The Big Electricity corporates are lobbying to increase the fixed charge component of our power bills. Today low users of electricity must be offered a price that charges no more than 30 cents per day. The rest of the bill is charged by the kilowatt-hour, and this can be controlled by using less electricity, whether by energy efficiency or adding solar panels.

Big Electricity wants to charge over $2 per day to all users, including low users such as superannuitants or other householders with very low incomes. This unavoidable charge guarantees industry revenues, but would make householders’ investment in solar panels or energy efficiency less economic. Power bills of very low users could double or worse.

Big Electricity is as almost bad for peoples’ well-being as Big Tobacco and Big Sugar. By hiking the cost of electricity, an essential service, it is forcing more and more consumers into the sad choice, whether to heat or eat.

Big Electricity’s plans for the future are described in Transpower’s vision, “Te Mauri Hiko”, which would double New Zealand’s power generation by 2050. The big winners would be big industry who would replace their gas- and coal-fired boilers with electric ones – a shameful waste because it uses our highest quality energy for low-grade heat. Other winners will be those who can afford electric cars.

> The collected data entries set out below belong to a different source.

At ambient conditions the ML-estimated mean atomic volume of Be2K2Ge6O15 is 13.9 Å³/atom.
At ambient conditions the ML-estimated mean atomic volume of monoclinic CdGe2O7Ti (C2) is 12.7 Å³/atom.
At ambient conditions the ML-estimated mean atomic volume of SFe2Te7O10F4 is 17.2 Å³/atom.
At ambient conditions the ML-estimated mean atomic volume of CuAlCd2S4 is 21 Å³/atom.
At ambient conditions the ML-estimated mean atomic volume of YSe4Ag is 24 Å³/atom.
At ambient conditions the ML-estimated mean atomic volume of Mg0.19Ga1.81O3 is 10.8 Å³/atom.
At ambient conditions the ML-estimated mean atomic volume of NbCs2F4 is 21 Å³/atom.
At ambient conditions the ML-estimated mean atomic volume of KTP-type TlTiAsO5 is 14.9 Å³/atom.
At ambient conditions the ML-estimated mean atomic volume of Nd4BaSb2O12 is 13.9 Å³/atom.
At ambient conditions the ML-estimated mean atomic volume of orthorhombic Pt4Eu5 (Pnma) is 25 Å³/atom.
At ambient conditions the ML-estimated mean atomic volume of Ca3Ga3N5 is 14.0 Å³/atom.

A fitted model's guesses for known or invented materials (not calculations):

We ran ML-DFT (r2SCAN) on LaTiVO6 [No. 5] and found that its maximum shear piezoelectric coefficient d is 8 pC/N.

Estimates, from a fitted model

# ML-estimated volume per atom [Å³]; ML-estimated thermal conductivity [W/m·K]; ML-estimated Young's modulus [GPa]; ML-estimated bulk modulus B [GPa]
HfGeO3 14.45, 5.2, 113, 70
CaAl2Si2H4S10 19.58, 1.5, 41.3, 26
K2RhCl3O5F3 17.11, 1.1, 24.7, 18
In8SbAuI9 37.0, 0.37, 22.2, 20
SrGeSe3 27.6, 0.8, 43.3, 35
CaRh2P4O14 11.93, 4.2, 127, 77
KHP2S6 22.8, 1.3, 18.9, 13
KSiPtF7 14.02, 1.4, 38.8, 31
K2H2SeO5 14.63, 1.1, 27.4, 23
TeH5C6N2O7 10.86, 1.9, 24.9, 17
GaMnCs2F7 16.89, 1.3, 58, 50
NbCu3 13.30, 41, 160, 160
H5PdP4SeO3F3 14.60, 1.6, 20.0, 14
MnNaH8N4 [P21/c] 9.68, 2.4, 36.4, 24
MgHo6Y2S13 22.1, 1.3, 91, 80
Eu2Ag4AlF 21.2, 14, 60, 58
Er3S3.92O0.08 21.8, 3.3, 101, 90
ZnH6C3N2Cl2 12.16, 1.6, 19.3, 15
Er2I4O13 15.00, 1.2, 60, 42
Tl2P4O2N2H2S 16.99, 1.2, 38.5, 26
CsTi0.19W1.81O6 15.65, 1.6, 100, 77
Ga5La3GeO14 13.02, 1.8, 136, 140
Au6Ni3Fe2Ba2F34 14.72, 1.3, 41.1, 30
NaTe3Br 33.1, 0.60, 21.2, 18
AgV2Pr2O [C2/m] 19.27, 1.9, 93, 90
TmB2ClO4 12.61, 4.3, 111, 90
Sr2CoS6H6 16.28, 1.4, 43.4, 33
IrLuRu 17.11, 11, 197, 210
SrGe2S5 24.2, 1.4, 46.8, 35
MnNd 24.0, 6.4, 50, 45
CoSb3Tb [Pbcm] 22.8, 7.4, 118, 90
BeLi2GeO4 9.44, 10, 156, 100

It’s time for the losers to crash the Big Electricity monopoly on electricity regulation and planning. Self-regulation must be replaced by real regulation within laws that specify “fair” and “sustainable” as objectives.

Consumers must be fully represented at all levels. Planning must promote local energy supply whenever it is more cost-effective than centralised electricity supply.

The Electricity Price Review must recognise the new smelter as the worst example of residential prices rising while industrial prices fall. This is neither fair nor sustainable.